At the risk of getting a pasting, here goes: I fully welcome the Queen’s visit to Ireland in May, or whenever it is she’s coming.

You’d think in an Ireland that has done a lot of growing up in years passed this would go without saying, and for the vast majority of people it probably won’t be an issue, but already I can hear the hysterical cavalry saddling up. Within days of the announcement, I began hearing all sorts of reasons why she shouldn’t come: the expense, the worry that her coming will cause trouble, or simply because she’s the Queen. None of these pass muster. 

First of all, why so hostile? When it boils down to it, the Queen is just another head of state, like Mary McAleese with a room full of jewels, visiting a neighbouring country, as heads of state are wont to do. And if the notion that the Queen is “just another head of state” horrifies you, why on earth would it? Even when the Anglo-Irish relationship was at its most fractious, the Queen’s role in the defining moments of The Troubles was negligible. It’s not as if she ordered the introduction of internment without trial, ordered people shot on Bloody Sunday or took a horrifyingly obstinate line against the hunger strikers personally. In that respect the Queen is a victim of her position: she can’t speak out against government policy no matter how much she might abhor it, as all hell would break loose otherwise. If you have a gripe with, as Gerry Adams referred to them as, “legacy issues”, then blame Margaret Thatcher, or Jim Callaghan, or Harold Wilson, or Ted Heath. Not the woman who spends her days visiting factories and youth centres and Commonwealth countries. 

Let’s consider that phrase Gerry Adams used in reference to the visit, actually. “Legacy issues”. I mean, where do you start with that one? Throughout the general election campaign I was critical of the way Micheal Martin insinuated Sinn Féin still had a whiff of dodginess about them, and how it was wholly disingenuous of him to encourage Sinn Féin into power-sharing and talking about a new future in the North while simultaneously intimating they weren’t fit for office and their old past in the South.  Now sadly it seems Gerry has used that same act on the Queen. Given the fact power-sharing was delayed in the North for so long by the likes of the Democratic Unionist Party because of the legacy issues they had with Sinn Féin, it was a bizarre choice of words. Nearly two years ago to the day Martin McGuinness called the dissidents who killed the soldiers at Massarene Barracks “traitors”. That was a huge leap from the dark days of “These shootings are inevitable given the actions of the British Government”, or words to that effect. Why a woman in her eighties still bothers them so much is beyond me. 

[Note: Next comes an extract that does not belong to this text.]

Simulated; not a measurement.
{"formula": "Y2PdCu4Ga3", "space_group": "P-4m2", "property": "orbital make-up of the electronic states", "method": {"name": "r²SCAN, with Löwdin's projections of the states", "program": "our DFT code", "known_error": "In our tests on 61 crystals, our DFT code and VASP agreed within 0.05 eV on a centre and 1 point on a share nine times in ten, but another choice of orbitals often changes a share by 10 to 60% of itself, and typically moves a centre by 0.1 eV, or by 0.3 for an early metal's d and 0.7 for a metal's p."}, "notes": ["Our DFT code projects the states on free atoms' orbitals, made orthogonal by Löwdin's method, and our own script averages over energy, so counts and shares are approximate.", "A shell's centre is the mean energy of the middle 80% of its filled states, over all its element's atoms, and its marks are the means around their 10% and 90% points. Its count includes its share of the bonds, so a formally empty shell has one too.", "Energies are from the Fermi level, and states are counted down to −12 eV, or −17 for Y 4d, Ga 4s and Ga 4p. A shell may have gaps between its marks, so its centre is a mean and needn't be a level. Weight in a distant band can pull a mark far out, and the centre too.", "Densities of states are of both spins, and are converged to about 5%, except beside narrow peaks and in dips. Those at the Fermi level are averaged over about 0.1 eV, so beside a steep edge they take in its tail.", "The rest of the states lies in shells that aren't named, such as most elements' outer s, or in no orbital, as between the atoms. Most metals' empty p shells aren't projected on, so their neighbours' counts and shares take in part of that weight.", "The d shell of Y is wide enough to take in part of the neighbours' states, so its weight in the filled states and at the Fermi level can be too high."], "structure": {"cell": {"a": 4.023, "c": 10.411}, "sites": [["Y", "2g", 0, 0.5, 0.2536], ["Pd", "1a", 0, 0, 0], ["Cu", "1c", 0.5, 0.5, 0.5], ["Cu", "1d", 0, 0, 0.5], ["Cu", "2g", 0, 0.5, 0.8561], ["Ga", "1b", 0.5, 0.5, 0], ["Ga", "2g", 0, 0.5, 0.6285]], "relaxed_in": "r²SCAN", "starting_structure": "a calculated one from the Alexandria database"}, "values": {"filled_shells": {"Y 4d": {"electrons_per_atom": 2.0, "centre_eV": -2.42, "lower_mark_eV": -6.5, "upper_mark_eV": -0.3}, "Pd 4d": {"electrons_per_atom": 9.4, "centre_eV": -3.21, "lower_mark_eV": -4.6, "upper_mark_eV": -1.5}, "Cu 3d": {"electrons_per_atom": 9.7, "centre_eV": -3.34, "lower_mark_eV": -4.2, "upper_mark_eV": -2.3}, "Ga 4s": {"electrons_per_atom": 1.3, "centre_eV": -6.76, "lower_mark_eV": -8.7, "upper_mark_eV": -1.7}, "Ga 4p": {"electrons_per_atom": 2.6, "centre_eV": -2.8, "lower_mark_eV": -5.5, "upper_mark_eV": -0.5}}, "states_at_the_fermi_level_per_eV_per_atom": 0.54, "mean_states_per_eV_per_atom_in_ranges_from_the_fermi_level": {"−1.5 to 0 eV": 0.51, "−0.3 to 0 eV": 0.46, "0 to 0.3 eV": 0.56, "0 to 1.5 eV": 0.44}, "shares_at_the_fermi_level_percent": {"Y 4d": 35, "Ga 4p": 33, "Cu 3d": 10, "Pd 4d": 5, "Ga 4s": 3, "the rest": 14}, "states_at_the_fermi_level_per_eV_per_atom_of_its_element": {"Y 4d": 0.95, "Pd 4d": 0.26, "Cu 3d": 0.13, "Ga 4s": 0.048, "Ga 4p": 0.6}}, "ground_state": {"method": "r²SCAN", "program": "our DFT code", "energy_above_hull_meV_per_atom": 76, "magnetic_order": "none"}, "notes_on_the_results": {"notes": ["Within 1.5 eV of the Fermi level the density of states, per eV and atom and averaged over about 0.1 eV, is highest (0.67) at −1.05 eV. Within 1.5 eV of the Fermi level it is lowest (0.28) at the upper end of that range."]}, "run_times": {"this_property": ["Our DFT code, r²SCAN single point with density of states (10 atoms, 324 k-points, 1,792-point k-mesh for the density of states): 23 s on 16 vCPUs (AMD EPYC)."]}}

And then there’s the money issue. We can’t afford visits like this, apparently. An economic situation like ours will inevitably account for an increase in utilitarian deficit hawks, but the cost of such a trip would be miniscule compared to, say, the cost of buying and then storing voting machines. Then of course, the old Wilde maxim about the difference between price and value comes into play. Within the space of twelve months, we’ll have had the first British monarch to visit the Republic of Ireland, and an unvarnished mea culpa from the British Government on Bloody Sunday. The Saville Report, incidentally, cost £200 million, a figure scorned by those on the troglodyte wing of the DUP. You can’t put a price on banishing old ghosts. 

That the Queen coming would stir emotions is unsurprising, but it certainly isn’t logical. It is however a chance to show that Ireland doesn’t have to feel like a victim for the whole of its existence, that it can look at its past with acceptance and its future with hope, and that it can look its neighbour and former foe in the eye as equals. And even if the silent majority of Irish people don’t, as Ward Bond put it in The Quiet Man, “cheer like Protestants” during her visit, polite indifference would do much the same job. And if the loud minority could keep it down, the kind of people who shout “800 years ya c**t!” at an (Irish) DJ friend of mine with an English accent while he’s working, or who talk about the occupied six counties despite having never been further north than Athlone, that would be even better.